MONTE CARLO — The unrestored, ex-Le Mans 24-Hour race Jaguar C-Type sports car attained $8.2 million at Bonhams’ Monaco Sale (Les Grandes Marques a Monaco) at the Fairmont Hotel May 13, leading the British auction house’s return to the French Riviera.
James Knight, International Group Director, Bonhams Motoring, said: “Bonhams’ return to Monaco featured a refined and elegant selection of magnificent collectors’ motor cars, achieving a total $15.3 million euros.”
“Following months of painstaking research, working with the best historians and notable marque specialists, Bonhams unraveled an intriguing mystery involving the unrestored Jaguar C-Type offered, correcting more than 60 years of accepted Jaguar history.”
Bonhams’ verification began with the accepted Jaguar belief that this was the works team car which substituted at the last moment as a Belgian Ecurie Francorchamps entry in the 1954 Le Mans 24-Hour race, combining that chassis with the bodywork from an earlier Belgian entry which finished at Le Mans the previous year. However, Bonhams’ specialist research confirmed otherwise.

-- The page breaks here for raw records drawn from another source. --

Calculated properties

Compound & Symmetry & Functional & Electronic permittivity, as AMSET was given it \\
\hline
TlCu3S2 & P21/c & perturbation theory (r²SCAN) & 11.4 \\
Au2SbAsTe2 & P21 & perturbation theory (r²SCAN) & 20.2 \\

According to HSE, SnSi₆C (space group Cm) (remark: doubtful: it includes the strain energy of another functional's geometry) has a formation energy of 0.24 eV per atom.
At the r²SCAN level, Hf₂WAl₃ (space group R3̄m) shows an elastic constant C33 of 295.5 GPa, an elastic constant C44 of 118.4 GPa, a Poisson's ratio (Hill average) of 0.220, a longitudinal speed of sound in a polycrystal of 5.466 km/s, a transverse speed of sound in a polycrystal of 3.273 km/s and an elastic Debye temperature of 415.9 K.
According to PET-OMAD-S (machine-learned potential), a Hf_W center in TaW₂Mo₂ (space group R3̄m) (1 of 14 replaced) has a substitution energy of 0.21 eV.
According to GGA-PBEsol, RhPt₃In (space group Cmcm) has a bulk modulus of 237 GPa.
At the r²SCAN+rVV10 level, a neutral Li-on-Na antisite in NaLi2AcP2 (space group P-3m1) (54-atom cell, from the pure elements) shows a formation energy of -0.25 eV.
At the HSE level, a (11-20) film of PtFeO2 (about 8 Å thick (on the ordered crystal's own axes), with Cr for the outermost Fe) shows a density of states within about 0.2 eV of the Fermi level of 0.060 states/eV per atom, a spin polarisation near the Fermi level of 37.67 % and a largest spin moment on one atom of 2.515 μB.
At the HSE level, the (100) facet of Ba₂MgB₂S₆ (space group C2/m) (9.9 Å thin film) shows an ionization energy of 4.83 eV.
At the BLYP level, a Br_Te center (4-fold site) in K₂Te₅ (space group C2/m) (1 of 20 replaced) (remark: doubtful: it includes the strain energy of another functional's geometry) shows a substitution energy of 0.16 eV.
According to PBEsol+DMFT, a P_N center in hexagonal Ni₃N (doped with 25% phosphorus) has a largest lasting moment of a d shell in the paramagnet of 0.100 μB and a largest instantaneous moment of a d shell of 1.074 μB.
At the HSE level, the (100) facet of CsAlTe₂ (space group I4/mcm) (9.0 Å thin film) shows a mean distance to the nearest neighbour of 2.882 Å, a distance between the film's outermost nuclei of 7.456 Å and a shortest distance between two atoms of 2.640 Å.
According to r²SCAN+rVV10, Mn₂CoO₆ (space group C2/m) (remark: not the ground state) has a formation energy of -1.68 eV per atom.
At the DFT-LDA level, the (010) facet of Zn₃S₂Te (space group Imm2) (11.9 Å thin film) shows an electron affinity of 4.18 eV.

DFT results

r²SCAN+rVV10 run on AuI2Cl (P-42_1m) finished: formation energy per atom = -0.2 eV/atom
DD-r²SCANH with spin-orbit coupling run on K3Nb(O2)4 (I-42m) finished: calculated energy band gap = 7.0 eV
r²SCAN+rVV10 run on SrMn2P2 (P-3m1) finished: formation energy per atom = -1.0 eV/atom
r²SCAN+rVV10 run on Pb3O2(OH)2 (C2/c) finished: calculated density = 8.32 g/cm³, cohesion energy = 4.01 eV/atom [lab value: Pb3O2(OH)2 (P-421c): density = 7.41 g/cm³]
r²SCAN+rVV10 run on Tl2Ag2ThTe4 (C2/m) finished: total magnetic moment per atom = 0.0 μB/atom
r²SCAN with the coupling to phonons run on Sc3AlO (Pm-3m) finished: γ (r2SCAN) = 10.63 mJ/(mol K²)
DFT (r2SCAN) run on CaPt2B (P6_222) finished: formation energy per atom = -0.9 eV/atom
DFT (r2SCAN) run on La2Pd2I (C2/m) finished: calculated density = 6.94 g/cm³, E_hull (compound itself excluded from the hull) = 63 meV atom⁻¹, cohesion energy = 4.51 eV/atom, Fermi-level density of states = 0.58 per eV per atom
DFT (PBEsol) run on Li3Ge2Cl7 (P1) finished: calculated lowest direct bandgap = 3.45 eV
hybrid DFT (HSE06) run on LiMg2Ta3O10 (Amm2) finished: formation energy per atom = -2.9 eV/atom
r²SCAN+rVV10 run on TlCrSn2Se6 (C2/m) finished: formation energy per atom = -0.6 eV/atom
linear response in PBEsol run on SnTaS2 (P-6m2) finished: electron-phonon coupling parameter λel-ph = 0.40 [lab value: SnTaS2 (P63/mmc): electron–phonon coupling constant = 0.66 (by McMillan's formula, McMillan formula from Tc and Debye temperature)]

Compound & Space group & Case & Method & Mean width of the phonons, as a share of their frequency, at 900 K by the Boltzmann equation in r2SCAN, with one element's mass changed [%] \\
\hline
ZnTe (zinc telluride) & F$\bar{4}$3m & temperature: 900, mass of: Zn, mass: 4.0 & Boltzmann equation in r2SCAN, with Zn's mass set to 4 & 10.9 \\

DFT results

crystal; space group; functional; remark; result
AlCl3; R-3; r2SCAN+D3(BJ); -; largest normal-mode wavenumber at the simulation cell's Brillouin-zone center 450.7 cm^-1
Ag5AuSn2; Amm2; GGA-PBEsol; -; largest normal-mode wavenumber at the simulation cell's Brillouin-zone center 165.1 cm^-1
BaSrTiSnO6; F-43m; GGA-PBEsol; -; "largest normal-mode wavenumber at the simulation cell's Brillouin-zone center 783.4 cm^-1; VRH shear modulus G 101.4 GPa; Hill Young's modulus EH 253.2 GPa; ν (Hill average) 0.248; polycrystalline P-wave velocity 6.960 km s⁻¹; polycrystalline shear wave velocity 4.027 km s⁻¹"
Fr4Mg2SeS3; Cm; PET-MAD-S 1.6 (machine-learned potential); doubtful: it relaxed to a cell whose proportions differ from the given one's by over 8%; "largest normal-mode wavenumber at the simulation cell's Brillouin-zone center 366.1 cm^-1; ΔH_mix relative to Fr2MgS2 (Ibam) and Fr2MgSe2 (Ibam) -4.521 meV atom⁻¹"
Sr2BiSbO2S3; Cm, No. 8; MACE-MPA-0 (machine-learned potential); -; "largest normal-mode wavenumber at the simulation cell's Brillouin-zone center 609.3 cm^-1; ΔH_mix relative to Sr2Sb2O2S3 (C2/m) and Sr2Bi2O2S3 (C2/m) -2.768 meV atom⁻¹"
Au7CdInGa2; C2; SevenNet-0 (machine-learned potential); -; largest normal-mode wavenumber at the simulation cell's Brillouin-zone center 157.2 cm^-1
Mg4SnGeO8; Cm; MACE-MPA-0 (machine-learned potential); -; largest normal-mode wavenumber at the simulation cell's Brillouin-zone center 667.1 cm^-1
Cs3GaAs2; C2/c, No. 15; PET-OMat-S (machine-learned potential); -; largest normal-mode wavenumber at the simulation cell's Brillouin-zone center 353.9 cm^-1
H4MnSOCl2; C2, No. 5; PET-OMat-S+D3(BJ) (machine-learned potential); -; largest normal-mode wavenumber at the simulation cell's Brillouin-zone center 3647 cm^-1
CoCuCr2O8; C2/m, No. 12; MACE-MPA-0 (machine-learned potential); -; largest normal-mode wavenumber at the simulation cell's Brillouin-zone center 857.9 cm^-1
TaNbSbO7F; Amm2, No. 38; SevenNet-0+D3(BJ) (machine-learned potential); -; largest normal-mode wavenumber at the simulation cell's Brillouin-zone center 819.9 cm^-1
Ag4Bi3SbO4S4; I4mm, No. 107; SevenNet-l3i5+D3(BJ) (machine-learned potential); -; largest normal-mode wavenumber at the simulation cell's Brillouin-zone center 500.1 cm^-1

“The Jaguar was not at all a combination of the chassis from one car, the body from another,” said James Knight. “On further inspection, we established that the it really is the 1953 Belgian-entered Le Mans car in toto, chassis number ‘XKC 047’ – still bearing its original, complete ‘K 1047’ body – but with its chassis number merely re-stamped ‘XKC 011’ by the factory before sale in January 1955.”
Chasing the Jaguar for top honors, the 1985 Ferrari 288 GTO Coupé, a model so desirable that before production had even begun, every single one had been sold – achieved just over $2 million.